* _Task goal_: Return every line from the one with "Sb 16.925 10.804 -10.791" through the one with "Al 9.239 15.379 -6.168", inclusive, exactly as it appears below.

Records contained in a dataset:
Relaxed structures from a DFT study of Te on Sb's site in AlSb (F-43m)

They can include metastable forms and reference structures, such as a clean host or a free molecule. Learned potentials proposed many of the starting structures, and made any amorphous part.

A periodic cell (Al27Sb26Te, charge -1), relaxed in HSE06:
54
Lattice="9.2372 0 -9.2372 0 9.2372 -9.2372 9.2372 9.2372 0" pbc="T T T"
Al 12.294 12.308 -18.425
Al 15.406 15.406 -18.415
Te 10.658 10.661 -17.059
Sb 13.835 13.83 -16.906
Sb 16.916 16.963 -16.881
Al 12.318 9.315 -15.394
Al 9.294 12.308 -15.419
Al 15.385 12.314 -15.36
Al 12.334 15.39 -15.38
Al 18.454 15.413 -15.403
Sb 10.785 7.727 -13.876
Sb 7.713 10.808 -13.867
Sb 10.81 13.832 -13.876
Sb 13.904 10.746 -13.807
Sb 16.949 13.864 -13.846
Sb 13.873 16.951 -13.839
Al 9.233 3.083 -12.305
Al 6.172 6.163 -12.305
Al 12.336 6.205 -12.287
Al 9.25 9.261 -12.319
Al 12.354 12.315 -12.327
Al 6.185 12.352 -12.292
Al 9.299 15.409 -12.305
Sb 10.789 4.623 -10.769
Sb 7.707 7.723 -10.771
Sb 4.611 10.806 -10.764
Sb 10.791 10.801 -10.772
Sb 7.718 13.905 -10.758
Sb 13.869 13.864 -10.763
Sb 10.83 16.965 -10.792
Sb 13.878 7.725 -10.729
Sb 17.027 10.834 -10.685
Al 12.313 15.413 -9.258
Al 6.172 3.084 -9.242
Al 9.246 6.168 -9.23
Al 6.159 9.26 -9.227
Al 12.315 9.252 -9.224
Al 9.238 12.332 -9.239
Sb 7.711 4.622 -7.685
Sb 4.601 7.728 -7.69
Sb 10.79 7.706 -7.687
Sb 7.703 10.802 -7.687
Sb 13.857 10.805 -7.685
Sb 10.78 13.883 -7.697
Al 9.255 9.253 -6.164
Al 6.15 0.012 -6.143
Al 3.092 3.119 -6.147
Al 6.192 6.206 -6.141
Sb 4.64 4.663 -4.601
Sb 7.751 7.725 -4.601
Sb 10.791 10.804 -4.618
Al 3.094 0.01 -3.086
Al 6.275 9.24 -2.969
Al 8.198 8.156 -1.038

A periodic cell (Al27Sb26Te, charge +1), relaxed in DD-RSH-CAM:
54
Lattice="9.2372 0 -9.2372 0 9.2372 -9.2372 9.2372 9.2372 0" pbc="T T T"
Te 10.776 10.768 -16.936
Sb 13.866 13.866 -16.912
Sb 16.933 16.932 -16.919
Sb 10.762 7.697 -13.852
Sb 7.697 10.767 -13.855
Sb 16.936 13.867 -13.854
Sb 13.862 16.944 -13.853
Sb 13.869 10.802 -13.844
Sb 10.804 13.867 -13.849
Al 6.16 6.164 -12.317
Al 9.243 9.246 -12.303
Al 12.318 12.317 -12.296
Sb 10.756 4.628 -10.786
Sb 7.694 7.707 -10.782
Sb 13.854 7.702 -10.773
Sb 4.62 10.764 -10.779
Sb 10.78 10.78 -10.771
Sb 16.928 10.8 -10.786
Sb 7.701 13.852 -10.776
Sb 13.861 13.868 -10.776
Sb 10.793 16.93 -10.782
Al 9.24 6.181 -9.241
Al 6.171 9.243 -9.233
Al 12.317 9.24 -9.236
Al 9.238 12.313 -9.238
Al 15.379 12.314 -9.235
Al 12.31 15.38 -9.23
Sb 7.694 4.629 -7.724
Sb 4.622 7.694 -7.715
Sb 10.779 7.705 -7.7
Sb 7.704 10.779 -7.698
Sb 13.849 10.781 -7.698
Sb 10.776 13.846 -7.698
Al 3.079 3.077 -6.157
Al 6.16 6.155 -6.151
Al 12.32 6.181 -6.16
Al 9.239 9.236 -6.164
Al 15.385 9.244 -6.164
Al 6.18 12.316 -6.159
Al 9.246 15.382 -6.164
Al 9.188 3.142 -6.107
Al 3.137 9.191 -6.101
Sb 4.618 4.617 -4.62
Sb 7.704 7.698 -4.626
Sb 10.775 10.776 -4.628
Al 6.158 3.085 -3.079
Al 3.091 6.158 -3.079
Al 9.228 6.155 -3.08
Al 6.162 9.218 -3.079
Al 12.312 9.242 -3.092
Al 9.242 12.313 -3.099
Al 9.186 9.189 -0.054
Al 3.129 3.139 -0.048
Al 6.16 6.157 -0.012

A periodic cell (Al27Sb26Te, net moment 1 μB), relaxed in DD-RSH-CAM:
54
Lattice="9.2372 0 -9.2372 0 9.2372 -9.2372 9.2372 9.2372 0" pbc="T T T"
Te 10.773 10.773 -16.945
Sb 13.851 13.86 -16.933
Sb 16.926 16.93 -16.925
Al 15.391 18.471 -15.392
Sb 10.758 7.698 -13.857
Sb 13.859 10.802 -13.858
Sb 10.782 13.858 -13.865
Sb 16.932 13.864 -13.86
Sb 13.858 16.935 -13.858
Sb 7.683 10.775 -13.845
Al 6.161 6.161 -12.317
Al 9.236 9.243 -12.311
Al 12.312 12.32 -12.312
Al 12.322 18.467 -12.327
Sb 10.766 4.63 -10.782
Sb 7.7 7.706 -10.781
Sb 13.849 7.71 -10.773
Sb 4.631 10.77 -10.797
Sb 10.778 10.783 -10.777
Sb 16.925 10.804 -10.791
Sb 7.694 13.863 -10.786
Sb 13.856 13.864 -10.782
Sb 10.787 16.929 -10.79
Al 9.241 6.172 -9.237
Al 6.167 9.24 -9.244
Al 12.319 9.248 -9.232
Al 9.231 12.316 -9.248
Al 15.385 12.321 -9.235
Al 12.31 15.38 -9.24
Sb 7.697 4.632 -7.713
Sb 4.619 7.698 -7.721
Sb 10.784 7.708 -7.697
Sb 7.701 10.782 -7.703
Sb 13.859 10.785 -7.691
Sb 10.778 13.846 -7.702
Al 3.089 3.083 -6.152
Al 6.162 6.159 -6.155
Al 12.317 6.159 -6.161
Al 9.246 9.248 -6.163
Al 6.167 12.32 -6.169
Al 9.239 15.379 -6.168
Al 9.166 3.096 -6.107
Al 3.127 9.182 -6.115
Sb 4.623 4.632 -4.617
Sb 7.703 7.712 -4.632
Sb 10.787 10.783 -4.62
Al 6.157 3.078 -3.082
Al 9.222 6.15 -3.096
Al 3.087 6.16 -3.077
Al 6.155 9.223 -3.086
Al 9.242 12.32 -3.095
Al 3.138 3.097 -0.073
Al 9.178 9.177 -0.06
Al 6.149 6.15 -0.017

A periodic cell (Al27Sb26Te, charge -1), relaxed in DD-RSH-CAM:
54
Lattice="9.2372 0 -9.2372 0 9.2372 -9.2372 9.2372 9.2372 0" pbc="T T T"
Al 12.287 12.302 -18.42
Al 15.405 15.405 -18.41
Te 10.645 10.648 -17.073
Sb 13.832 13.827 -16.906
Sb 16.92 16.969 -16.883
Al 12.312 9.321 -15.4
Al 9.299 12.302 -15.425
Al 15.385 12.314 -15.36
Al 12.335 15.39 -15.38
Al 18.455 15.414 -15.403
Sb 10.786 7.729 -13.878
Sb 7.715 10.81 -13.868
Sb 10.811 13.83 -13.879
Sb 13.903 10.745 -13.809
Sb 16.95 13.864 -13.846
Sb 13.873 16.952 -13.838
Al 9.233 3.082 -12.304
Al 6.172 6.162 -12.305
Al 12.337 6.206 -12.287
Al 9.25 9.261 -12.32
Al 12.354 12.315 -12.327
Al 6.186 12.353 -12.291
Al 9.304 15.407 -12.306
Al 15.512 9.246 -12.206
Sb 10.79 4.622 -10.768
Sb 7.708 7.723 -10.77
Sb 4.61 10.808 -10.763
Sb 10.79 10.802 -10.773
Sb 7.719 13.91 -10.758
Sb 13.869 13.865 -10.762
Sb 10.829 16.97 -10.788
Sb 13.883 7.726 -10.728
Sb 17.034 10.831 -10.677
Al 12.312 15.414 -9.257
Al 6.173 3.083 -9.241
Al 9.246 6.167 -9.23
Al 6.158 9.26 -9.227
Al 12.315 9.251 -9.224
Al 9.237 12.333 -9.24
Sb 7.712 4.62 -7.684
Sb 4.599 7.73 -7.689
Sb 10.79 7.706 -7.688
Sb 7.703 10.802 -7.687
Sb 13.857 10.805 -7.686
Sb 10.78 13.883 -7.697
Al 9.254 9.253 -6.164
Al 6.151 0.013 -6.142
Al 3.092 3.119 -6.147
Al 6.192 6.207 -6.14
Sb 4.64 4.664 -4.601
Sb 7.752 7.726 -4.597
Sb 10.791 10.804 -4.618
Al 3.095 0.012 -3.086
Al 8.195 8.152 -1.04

* _Your response_:
Sb 16.925 10.804 -10.791
Sb 7.694 13.863 -10.786
Sb 13.856 13.864 -10.782
Sb 10.787 16.929 -10.79
Al 9.241 6.172 -9.237
Al 6.167 9.24 -9.244
Al 12.319 9.248 -9.232
Al 9.231 12.316 -9.248
Al 15.385 12.321 -9.235
Al 12.31 15.38 -9.24
Sb 7.697 4.632 -7.713
Sb 4.619 7.698 -7.721
Sb 10.784 7.708 -7.697
Sb 7.701 10.782 -7.703
Sb 13.859 10.785 -7.691
Sb 10.778 13.846 -7.702
Al 3.089 3.083 -6.152
Al 6.162 6.159 -6.155
Al 12.317 6.159 -6.161
Al 9.246 9.248 -6.163
Al 6.167 12.32 -6.169
Al 9.239 15.379 -6.168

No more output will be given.